Beginning with the line that holds "Y 2.84 4.234 13.345" in the data below, give again every line through the one that holds "Pt 4.448 1.894 13.233", exactly as written.

*** DATA SECTION

Relaxed structures: YPt2In

The outermost plane of In on both faces of a (010) film of YPt2In was replaced by Al, Ga or Cd. The film has 16 atoms in its cell. They relaxed, at the in-plane lattice that an earlier step gave it.

A (010) film of YPt2In, about 9 Å thick (on the ordered crystal's own axes), relaxed in PBEsol:
16
Lattice="6.8379 -0.0028 0 -1.9256 5.2747 0 0 0 19.5434" pbc="T T F"
In 5.866 1.248 6.36
Pt 0.981 3.562 6.576
Pt 3.944 3.683 6.586
Y 2.559 1.176 6.676
In -0.949 4.238 8.532
Pt 0.536 1.687 8.63
Pt 4.421 1.82 8.702
Y 2.476 4.142 8.839
Y 2.437 1.129 10.704
Pt 0.492 3.452 10.842
Pt 4.377 3.585 10.914
In 5.861 1.034 11.012
Y 2.354 4.096 12.867
Pt 0.969 1.589 12.957
Pt 3.931 1.71 12.967
In -0.953 4.024 13.184

A (010) film of YPt2In, about 9 Å thick (on the ordered crystal's own axes), relaxed in r2SCAN:
16
Lattice="6.8379 -0.0028 0 -1.9256 5.2747 0 0 0 19.5434" pbc="T T F"
In 5.872 1.266 6.322
Pt 0.892 3.569 6.526
Pt 4.019 3.689 6.545
Y 2.541 1.204 6.61
In -0.943 4.235 8.548
Pt 0.554 1.673 8.632
Pt 4.413 1.805 8.68
Y 2.461 4.131 8.782
Y 2.451 1.141 10.762
Pt 0.499 3.467 10.864
Pt 4.359 3.599 10.912
In 5.855 1.037 10.995
Y 2.371 4.067 12.933
Pt 0.893 1.582 12.999
Pt 4.02 1.703 13.018
In -0.959 4.006 13.221

A (010) film of YPt2In, about 9 Å thick (on the ordered crystal's own axes), with Al for the outermost In, relaxed in PBEsol:
16
Lattice="6.8379 -0.0028 0 -1.9256 5.2747 0 0 0 19.8239" pbc="T T F"
Y 2.072 1.037 6.479
Pt 0.453 3.386 6.65
Pt 4.796 4.531 6.804
Al 5.785 1.508 7.265
Y 2.482 4.217 8.429
Pt 3.779 1.673 8.662
Pt 0.952 1.743 8.986
In -0.805 4.168 9.166
In 5.718 1.103 10.658
Pt 3.961 3.529 10.838
Pt 1.133 3.599 11.161
Y 2.43 1.055 11.395
Al -0.873 3.764 12.559
Pt 0.116 0.741 13.02
Pt 4.46 1.886 13.174
Y 2.84 4.234 13.345

A (010) film of YPt2In, about 9 Å thick (on the ordered crystal's own axes), with Al for the outermost In, relaxed in r2SCAN:
16
Lattice="6.8379 -0.0028 0 -1.9256 5.2747 0 0 0 19.8239" pbc="T T F"
Y 2.099 1.04 6.433
Pt 0.465 3.378 6.591
Pt 4.79 4.537 6.732
Al 5.802 1.501 7.219
Y 2.493 4.2 8.413
Pt 3.821 1.665 8.639
Pt 0.943 1.73 8.979
In -0.819 4.15 9.121
In 5.732 1.122 10.703
Pt 3.969 3.542 10.845
Pt 1.091 3.607 11.185
Y 2.42 1.072 11.411
Al -0.889 3.771 12.605
Pt 0.123 0.734 13.092
Pt 4.448 1.894 13.233
Y 2.813 4.232 13.391

A (010) film of YPt2In, about 9 Å thick (on the ordered crystal's own axes), with Ga for the outermost In, relaxed in PBEsol:
16
Lattice="6.8379 -0.0028 0 -1.9256 5.2747 0 0 0 19.8239" pbc="T T F"
Y 2.458 1.279 6.734
Pt 0.447 3.454 6.731
Pt 4.364 3.81 6.764
Ga 5.947 1.026 6.859
Pt 4.377 1.809 8.706
Y 2.418 4.14 8.749
Pt 0.648 1.763 8.877
In -0.913 4.334 8.918
In 5.826 0.938 10.906
Pt 4.264 3.508 10.947
Y 2.494 1.132 11.075
Pt 0.536 3.463 11.118
Ga -1.035 4.246 12.965
Pt 0.549 1.462 13.06
Pt 4.466 1.818 13.093
Y 2.454 3.993 13.09

A (010) film of YPt2In, about 9 Å thick (on the ordered crystal's own axes), with Ga for the outermost In, relaxed in r2SCAN:
16
Lattice="6.8379 -0.0028 0 -1.9256 5.2747 0 0 0 19.8239" pbc="T T F"
Y 2.46 1.271 6.676
Pt 0.447 3.443 6.69
Pt 4.369 3.836 6.723
Ga 5.948 1.039 6.831
Pt 4.376 1.801 8.683
Y 2.419 4.135 8.726
Pt 0.657 1.742 8.871
In -0.909 4.309 8.903
In 5.822 0.963 10.92
Pt 4.255 3.53 10.953
Y 2.493 1.136 11.098
Pt 0.537 3.47 11.141
Ga -1.036 4.233 12.993
Pt 0.543 1.436 13.101
Pt 4.465 1.829 13.134
Y 2.453 4.001 13.148

A (010) film of YPt2In, about 9 Å thick (on the ordered crystal's own axes), with Cd for the outermost In, relaxed in PBEsol:
16
Lattice="6.8379 -0.0028 0 -1.9256 5.2747 0 0 0 19.8239" pbc="T T F"
Cd 5.74 1.112 6.517
Pt 3.951 3.585 6.731
Pt 1.119 3.653 6.75
Y 2.523 1.164 6.854
In -0.927 4.211 8.621
Pt 0.478 1.67 8.712
Pt 4.411 1.824 8.895
Y 2.539 4.168 9.035
Y 2.373 1.104 10.789
Pt 0.501 3.448 10.929
Pt 4.435 3.602 11.112
In 5.84 1.061 11.203
Y 2.389 4.108 12.97
Pt 3.794 1.619 13.074
Pt 0.961 1.687 13.093
Cd -0.827 4.159 13.307

A (010) film of YPt2In, about 9 Å thick (on the ordered crystal's own axes), with Cd for the outermost In, relaxed in r2SCAN:
16
Lattice="6.8379 -0.0028 0 -1.9256 5.2747 0 0 0 19.8239" pbc="T T F"
Cd 5.864 1.335 6.417
Pt 1.024 3.605 6.676
Pt 3.901 3.72 6.686
Y 2.588 1.183 6.796
In -0.947 4.214 8.606
Pt 0.525 1.647 8.735
Pt 4.435 1.807 8.855
Y 2.495 4.142 9.001
Y 2.417 1.129 10.823
Pt 0.478 3.465 10.969
Pt 4.387 3.625 11.089
In 5.86 1.057 11.218
Y 2.324 4.088 13.028
Pt 1.011 1.552 13.138
Pt 3.888 1.667 13.147
Cd -0.952 3.937 13.407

******

COMPLETED EXERCISE
Y 2.84 4.234 13.345

A (010) film of YPt2In, about 9 Å thick (on the ordered crystal's own axes), with Al for the outermost In, relaxed in r2SCAN:
16
Lattice="6.8379 -0.0028 0 -1.9256 5.2747 0 0 0 19.8239" pbc="T T F"
Y 2.099 1.04 6.433
Pt 0.465 3.378 6.591
Pt 4.79 4.537 6.732
Al 5.802 1.501 7.219
Y 2.493 4.2 8.413
Pt 3.821 1.665 8.639
Pt 0.943 1.73 8.979
In -0.819 4.15 9.121
In 5.732 1.122 10.703
Pt 3.969 3.542 10.845
Pt 1.091 3.607 11.185
Y 2.42 1.072 11.411
Al -0.889 3.771 12.605
Pt 0.123 0.734 13.092
Pt 4.448 1.894 13.233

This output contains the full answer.